The slow erosion of the United States dollar’s dominance, rather than a sudden collapse, is expected to be one of the most significant forces shaping global markets in 2026, with oil prices emerging as a key determinant of inflation and economic growth.
This assessment was made by Senior Partner at AB & David Africa, David Ofosu-Dorte, at the firm’s 2026 Crystal Ball event, where he urged businesses and investors to prepare for a period of global economic transition.
“The fall of the U.S. dollar is the single most important event that we ought to be watching,” Mr. Ofosu-Dorte said.
He explained that the weakening of the dollar follows a familiar historical pattern, noting that global economic power has always been driven by a combination of education, technology, infrastructure, and influence. According to him, dominant powers rarely disappear abruptly but instead decline gradually over time.
“Great empires that become great orders or superpowers do not vanish. They fade gradually. Rome was not built in a day — and it did not collapse in a day either,” he stated.

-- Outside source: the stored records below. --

Calculated properties

| formula | space group | case | theory | remark | result |
|---|---|---|---|---|---|
| hydrolytic cleavage of the Si-Si bond of Si(OH)3-SiH2OH in liquid water (cluster model for Si) | - | pure water, 3 explicit water molecules added, via the associative pathway | ωB97M-V/SMD//B3LYP-D4 | this method missed its lab check; in ωB97M-V/SMD it lies below a neighboring minimum, so is no barrier from that side | Gibbs energy of the first transition state relative to the separated reactants (Si-O forms and 2 H transfers, 25 °C) 84.6 kJ/mol; Gibbs energy of the second transition state relative to the separated reactants (H transfer, 25 °C) 84.2 kJ/mol |
| gas-phase dissociation Ti(MeCp)Cl3 → TiCl3 + MeCp | - | - | B2GP-PLYP-D3(BJ)//ωB97X-D3(BJ) | not checked against measurements | bond dissociation energy at 0 K 3.57 eV |
| CHNH on Si-terminated C54-TiSi2(111) | - | - | rev-vdW-DF2 | - | net Bader charge on the adsorbate -1.58 e; work function change on adsorption (one adsorbate per 1.36 nm²) -0.26 eV; highest harmonic wavenumber of the adsorbate 3373 cm-1 |
| ZnInGaO4 | R3m, rhombohedral | germanium on the zinc site, ordered approximant, net defect charge +2 e | r²SCAN | - | distance from Ge to O (the 3 nearest O) 1.80 Å; stretching force constant between Ge and O (the 3 nearest O) 17.2 eV/Å²; distance from Ge to O (the 4th nearest O) 1.81 Å; stretching force constant between Ge and O (the 4th nearest O) 15.6 eV/Å²; distance from Ge to O (the 5th nearest O) 2.47 Å; stretching force constant between Ge and O (the 5th nearest O) -2.7 eV/Å² |
| vapor-phase oxidative addition (OA) step PtCl2(CO) + CH4 → PtH(CH3)Cl2(CO) | - | - | transition-state theory with Eckart tunneling on CCSD(T)//ωB97X-D3(BJ) | the same calculation in ωB97M-V missed its lab check on rates; may be far slower at low pressure; its basis overbinds saddles with such heavy atoms, so the barrier is probably too low | log10 of the rate constant in cm³ molecule⁻¹ s⁻¹ (100 °C, high-pressure limit) -18.5; log10 of the rate constant in cm³ molecule⁻¹ s⁻¹ (200 °C, high-pressure limit) -17.3; log10 of the rate constant in cm³ molecule⁻¹ s⁻¹ (300 °C, high-pressure limit) -16.4; log10 of the rate constant in cm³ molecule⁻¹ s⁻¹ (400 °C, high-pressure limit) -15.7 |
| 4H-SiC | - | interstitial silver atom, total spin moment of 1 μB in the 0 charge state and 0 μB in the -1 charge state, with a metastable structure in the 0 charge state | HSE06 | one charge is never the lowest (negative U) | mass-weighted displacement ΔQ between the charge states (0/-1) 0.97 amu^½ Å; largest displacement of an atom between the charge states (0/-1) 0.09 Å |
| beta-MoB2 | R-3m, rhombohedral | - | rev-vdW-DF2 | - | shortest B-B distance 1.739 Å; shortest B-Mo distance 2.216 Å; shortest Mo-Mo distance 3.010 Å |
| pristine (0001) facet of Ru | - | ordered monolayer of the thiol C8H18S (R-SH → RS* + ½ H2, R = octyl), coverage 5.29 molecules nm⁻², 1 per surface cell | r2SCAN+rVV10 on rev-vdW-DF2 geometries | this kind of calculation missed its lab check; such changes were mostly too negative | change in work function on coating -2.44 eV |
| δ-Pd2Al3 | - | single-crystalline, (10-11) top surface, in-plane current with I ⟂ [-12-10], specularity parameter p = 0 at all surfaces | r2SCAN + a Boltzmann size-effect model | not checked against measurements; its bulk resistivity comes from a calculation that missed its lab check | square-wire resistivity at 295 K (5 nm wide) 47.7 μΩ cm; square-wire resistivity at 295 K (10 nm wide) 27.3 μΩ cm; square-wire resistivity at 295 K (20 nm wide) 16.9 μΩ cm |
| Ti5Si3 | P63/mcm, hexagonal | molybdenum interstitial migration | RPBE on r2SCAN geometries | not checked against measurements; a lower, disordered structure isn't counted; a lower path may be missing | migration barrier (along [001]) 0.60 eV; solution energy at the highest saddle (against bulk Mo) 3.15 eV; migration barrier as a true interstitial, never resting on a host atom's site 0.37 eV |
| O vacancy in a stack of orthorhombic Hf0.5Zr0.5O2 between TiN(111) electrodes | - | o-Hf0.5Zr0.5O2, interface 1, distance to outer electrode plane 4.4 Å, first shell 2 Hf + 1 Zr, 6.3×10¹³/cm² | HSE06 | one site in one model; includes a false magnetism of the electrode; unstable Bader basins | number of Bader electrons that the electrode gains from the defect 0.36 |
| Al solute at the Σ9 (221)[1-10] STGB in fcc Cu | - | substitutional at Cu site, 1.3 solute atoms/nm² | r2SCAN + Landauer transport | this method missed its lab check on pure metals' clean boundaries; the solute hardly binds there; the solute's site lies off the boundary plane; may not be converged | specific resistance added to the clean boundary's 0.005 fΩ m²; specific resistance 0.255 fΩ m²; mean electron reflection probability 22.5 %; Landauer conductance per area 0.8833 ×10¹⁵ S/m² |
| aqueous-phase [Cr(C3H4N2)(H2O)5]3+ | - | octahedral, quartet, ligand bound by 1 ring N, protonated at ring N; ligand, in any protonation state: imidazole | ωB97M-V/SMD//B3LYP-D4 with no outer waters | - | intrinsic atomic orbital charge on Cr 1.59 e; intrinsic atomic orbital charge on the imidazole ligand 0.33 e; mean intrinsic atomic orbital charge per water ligand 0.22 e; intrinsic atomic orbital charge on the most positive H 0.455 e; spin population on Cr 2.96 |
| bare Ge(001)-(2×1) surface, biaxial strain −1.5% | - | reaction Si2H6(g) → Si2H5* + H* (dissociative adsorption) at the two atoms of one dimer (bare Ge and bare Ge), cell cross-section 2.48 nm² parallel to the surface | rev-vdW-DF2//r2SCAN+rVV10 | r2SCAN+rVV10 missed its lab check on barriers | activation barrier (from the adsorbed state) 0.59 eV; transition-state energy (relative to the separated reactants) 0.18 eV; reverse barrier 1.54 eV; overall barrier (largest rise from any state to a later one) 0.59 eV |
| a 4-layer stack of MoS2 in AbA BcB AbA BaB stacking | - | sites lettered from the bottom, anions in capitals | rev-vdW-DF2 | not checked against measurements | mean electrostatic potential at layer 2's atoms minus layer 1's (from the bottom) -51.2 mV; mean electrostatic potential at layer 3's atoms minus layer 2's (from the bottom) 60.0 mV; mean electrostatic potential at layer 4's atoms minus layer 3's (from the bottom) -9.0 mV |
| tetragonal P42/nmc ZrO2 with Lu and Ta substituting 12.5% and 12.5% of the cations, respectively | - | cell and ions relaxed to zero stress, single Zr24Lu4Ta4O64 SQS cell | r2SCAN+rVV10 | - | volume per cation site 33.72 Å³ |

Mr. Ofosu-Dorte noted that the dollar’s share of global reserves has declined significantly, falling from about 90 per cent to roughly 50 per cent, a shift he said is already reshaping capital flows and investor behaviour.
He added that the trend does not point to the emergence of a single replacement power, but rather a more fragmented global economic order.
One consequence of the dollar’s weakening, he said, is the sustained rise in gold prices, driven partly by declining confidence in the currency. He projected that gold could rise to as high as $5,000 and remain elevated through 2026.
He also pointed to a growing shift by investors and central banks toward alternative reserve currencies, including the Swiss franc, Japanese yen, Danish kroner, Canadian and Australian dollars, as well as the euro and the pound. Several countries holding U.S. Treasury bills, he added, are already gradually reducing their exposure.
Despite these trends, Mr. Ofosu-Dorte cautioned against panic, stressing that the dollar remains the strongest currency the world has seen.
“2024, I said it had peaked but would not crash. I pray it doesn’t,” he said.
Turning to energy markets, he warned that oil prices could deliver faster and more disruptive shocks to global economies than currency movements. According to him, oil will be a major driver of inflation in 2026, fuelled by geopolitical tensions.
“Oil prices, in particular, will determine many things. It will go above the $60 market that has been stable throughout,” he said.
He cited potential conflicts between Israel and Iran, ongoing instability in the Middle East, and India’s continued purchases of Russian oil as factors likely to tighten supply and push prices higher, leading to uneven inflation pressures across economies, especially for energy-importing countries.
Mr. Ofosu-Dorte concluded that while changes in the global order often come with economic side effects, including inflation, 2026 is more likely to be a year of recalibration than collapse for global markets.